## On nested equivalence classes of climate models, ordered by computational complexity

I’m digging into the internals of ABC, for professional and scientific reasons. I’ve linked a great tutorial elsewhere, and argued that this framework, advanced by Wood, and Wilkinson (Robert), and Wilkinson (Darren), and Hartig and colleagues, and Robert and colleagues, is very similar to the climate modeling problem. One thing, however, is that results from climate models cannot be computed cheaply. So how in the world can ABC help?

Recall the observation made by many, but here most typically associated with Kharin, that

There is basically one observational record in climate research. It is hardly possible to perform real independent experiments. Classical hypothesis testing is “frequentist” in nature (repeated sampling). Dynamical models can create independent data, subject to model deficiencies.

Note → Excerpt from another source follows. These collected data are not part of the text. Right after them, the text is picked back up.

Compound, Symmetry, Case, Functional, Remark, Result, observed
tetragonal ordered Zr0.25Ti0.75O2, P-4m2, "biaxially strained by -3.6% in the (110) plane, cell otherwise fixed", rev-vdW-DF2, doubtful, mh* (harmonic average over directions) 1.970 m_e, -
NiAg, P-6m2, -, EAM (force field), -, VRH shear modulus G 36.26 GPa; Hill-averaged Young's modulus 99.25 GPa; elastic modulus C11 177.2 GPa; elastic modulus C12 110.6 GPa; elastic modulus C13 89.12 GPa; elastic modulus C33 201.6 GPa, -
TiMoCo, Ima2, -, r²SCAN+rVV10, -, cell volume per atom 13.9 Å³ per atom, -
Sr3ZrTiRuO9, P3m1, -2.4% uniaxial strain along [0001], DFT (PBEsol), -, net magnetization 0.13 μB/atom, -
monoclinic Li4GeCO6, C2, external pressure of 16 GPa, mBJ, -, electron band mass 2.07 m_e, -
HfSi2N4, Pm, -, PET-MAD-S 1.6 (machine-learned potential), -, cell volume per atom 12.0 Å³ per atom, -
orthorhombic strontium zirconium oxide, Cmcm, -, DFT (PBE), -, cell volume per atom 14.3 Å³ per atom, SrZrO3 (Pnma): volume = 13.79 Å³/atom (diffraction)
tetragonal VMoC2, P4/mmm, -, DFT (PBE), -, cell volume per atom 9.8 Å³ per atom, -
BePO3, -, two-dimensional (2D) nanosheet, hybrid DFT (HSE06), -, conduction band minimum below the vacuum level 2.83 eV, -
hcp zinc, -, external pressure of 10 GPa, DFT (r2SCAN), -, ΔV/V0 -9.711 %, -
orthorhombic NbVSi4, F222, external pressure of 2.5 GPa, DFT (PBE), -, lattice parameter a 4.664 Å; cell length b 8.224 Å; length of lattice vector c 8.550 Å; density 5.189 g/cm³; average nearest-neighbour interatomic distance 2.512 Å; average nearest-neighbor distance at the 14-coordinate V site 2.802 Å, -
cubic HfNiGe, F-43m, same cell size and shape as HfNiSn, PET-OMat-S (machine-learned potential), -, B0 80 GPa, -
GeTiCSn, Pmm2, -, DFT (PBE), -, DOS near EF (about ±0.2 eV) 0.625 states/eV per atom, -
cubic CuAl3, Pm-3m, -, DFT (r2SCAN), -, density 4.084 g/cm³; average nearest-neighbour interatomic distance 2.749 Å; lattice parameter a 3.887 Å; minimum distance from Cu to any other atom 2.749 Å, -
Co2GeSi, P21, -1.6% biaxial strain in the (100) plane, DFT (PBEsol), -, cell volume per atom 11.1 Å³ per atom, -
cubic lithia, Pn-3m, -, PBE+U, without LO-TO splitting, maximum zone-center phonon frequency (no LO-TO splitting) 719 cm⁻¹, "Li2O (antifluorite, Fm-3m): highest zone-centre phonon = 520 cm⁻¹ (powder, Raman spectroscopy)"
monoclinic ordered Al0.5Ga0.5PS4, C2, -, DFT (PBEsol), -, ΔEf -0.47 eV/atom, -
tetragonal Ba5Fe2SbO10, I4/mmm, -, PBE+U, -, lattice parameter a 5.564 Å; length of lattice vector c 19.52 Å, -
hexagonal WCrP2I2, P-6m2, -, DFT (LDA), -, cell volume per atom 18.9 Å³ per atom, -
Re3B, Cmcm, at 15 GPa, DFT (r2SCAN), -, largest Re–ligand distance in the first coordination shell 2.220 Å; ΔV/V0 -3.439 %, -
monoclinic Ti4TaW3C4, Cm, "(001) biaxial strain, ε = +2%", DFT (r2SCAN), -, cell volume per atom 13.1 Å³ per atom, -
trigonal ordered TiReS3.5Se0.5, P3m1, -, optB88-vdW, doubtful: it includes the strain energy of another functional's geometry, ΔEf -0.85 eV/atom, -
tetragonal niobia, I4/mmm, -, PBE0@PBE, -, theoretical minimum vertical band gap 3.572 eV, "Nb2O5 (orthorhombic, Pbam): band gap = 3.5 eV"
trigonal Cu2CdSnO4, P-3m1, "biaxially strained by +3.6% in the (0001) plane, cell otherwise fixed", DFT (PBEsol), doubtful, DOS near EF (about ±0.2 eV) 0.468 states/eV per atom; strain energy 19.63 meV per atom, -
orthorhombic ZrPtSi, Pnma, shear strain of +3.6% between the [001] and [010] directions, DFT (r2SCAN), -, strain energy 7.829 meV per atom; σ_shear 4.261 GPa, -
Co3Ni3P2As4, Cm, +1.6% biaxial strain in the (010) plane, MACE-MPA-0 (machine-learned potential), -, cell volume per atom 13.6 Å³ per atom, -
Al2O3, Pbcn, -, MACE-MPA-0 (machine-learned potential), -, cell volume per atom 8.5 Å³ per atom, "Al2O3 (R-3c): volume = 8.47 Å³/atom (300 K, diffraction)"
trigonal ordered Cd0.5Zn0.5S, P3m1, +1.5% strain applied along the [1-100] axis, PET-MAD-S 1.6 (machine-learned potential), -, cell volume per atom 22.5 Å³ per atom, -
LiNbO3, C2/m, -2.25% biaxial strain in the (010) plane, DFT (PBE), -, lattice parameter a 4.976 Å; cell length b 9.845 Å; length of lattice vector c 5.038 Å; density 4.035 g/cm³; average nearest-neighbour interatomic distance 1.960 Å; shortest O–neighbor distance in the first coordination shell 1.937 Å, "unstrained LiNbO3 (point group 3m, R3c): density = 4.7 g/cm³ (single crystal)"
orthorhombic ZrNbHf2Si4, Pmmm, -, DFT (PBEsol), -, density 8.116 g/cm³; average nearest-neighbour interatomic distance 2.668 Å; lattice parameter a 3.778 Å; cell length b 4.652 Å; length of lattice vector c 7.606 Å; average first-shell bond length around the Hf site 2.848 Å, -
TiWAs2, Imm2, +1% biaxial strain in the (010) plane, DFT (PBEsol), -, lattice parameter a 3.362 Å; cell length b 3.358 Å; length of lattice vector c 11.51 Å; density 9.752 g/cm³; average nearest-neighbour interatomic distance 2.545 Å; shortest As–neighbor distance in the first coordination shell 2.539 Å, -
AgCu2N, P4/mmm, -, DFT (LDA), doubtful: it includes the strain energy of another functional's geometry, ΔEf 0.33 eV/atom, -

Within any specific observational record, there is a finite amount of information about the climate system. Presumably, assuming pretty standard continuity conditions, there is a hypersphere of boundary and initial conditions for any given climate model which will produce that observational record. Moreover, over a set of climate models, there are sets of not necessarily overlapping hyperspheres of boundary and initial conditions which give rise to that specific observational record. Now, for any such set, posit a means of ranking their complexity. This can be done using the Akaike information criterion, for example. (Not a very Bayesian thing to do, admittedly. But I’ve dallied with the dark side before.) Numbers of parameters, or amount of CPU cycles needed to simulate a climate year, or many other measures of complexity could be included in such a determination. Within each hypersphere of parameters for each climate model, there is a nested set of simpler models, judged “simpler” by the same metric used to rank the climate models with each other, which map a subset of their parametric hyperspheres to the observational record. These are computationally cheaper. In particular, were “the perfect set of parameters” known, presumably a Taylor expansion about those parameters could be used, within the limits of the observational record, to reproduce it. These are multivariate polynomials.

I suggest, therefore, that much simpler models, along the lines of many like those offered in Professor Ray Pierrehumbert’s text, perhaps in combination, would suffice to reproduce the single specific observational record we have. The embellishments of the existing climate models are motivated by what we know of physics at scale, and from observations of the atmosphere-ocean-land system, but if the observational record is all that’s given, at some point the contributions embellishments are dominated by the observational errors of the record. Some of the climate model parameters, or their arithmetic combinations, will survive incorporation in the simpler models. And these models might well be computationally simple enough to be candidates for massive ABC calibrations.

Sure, when the observational record is extended, the simple models may fall short. But they’ve done their job, and informed good combinations of climate model parameters to constrain either the more complicated, existing models, or expansions of the simple models used in the ABC runs.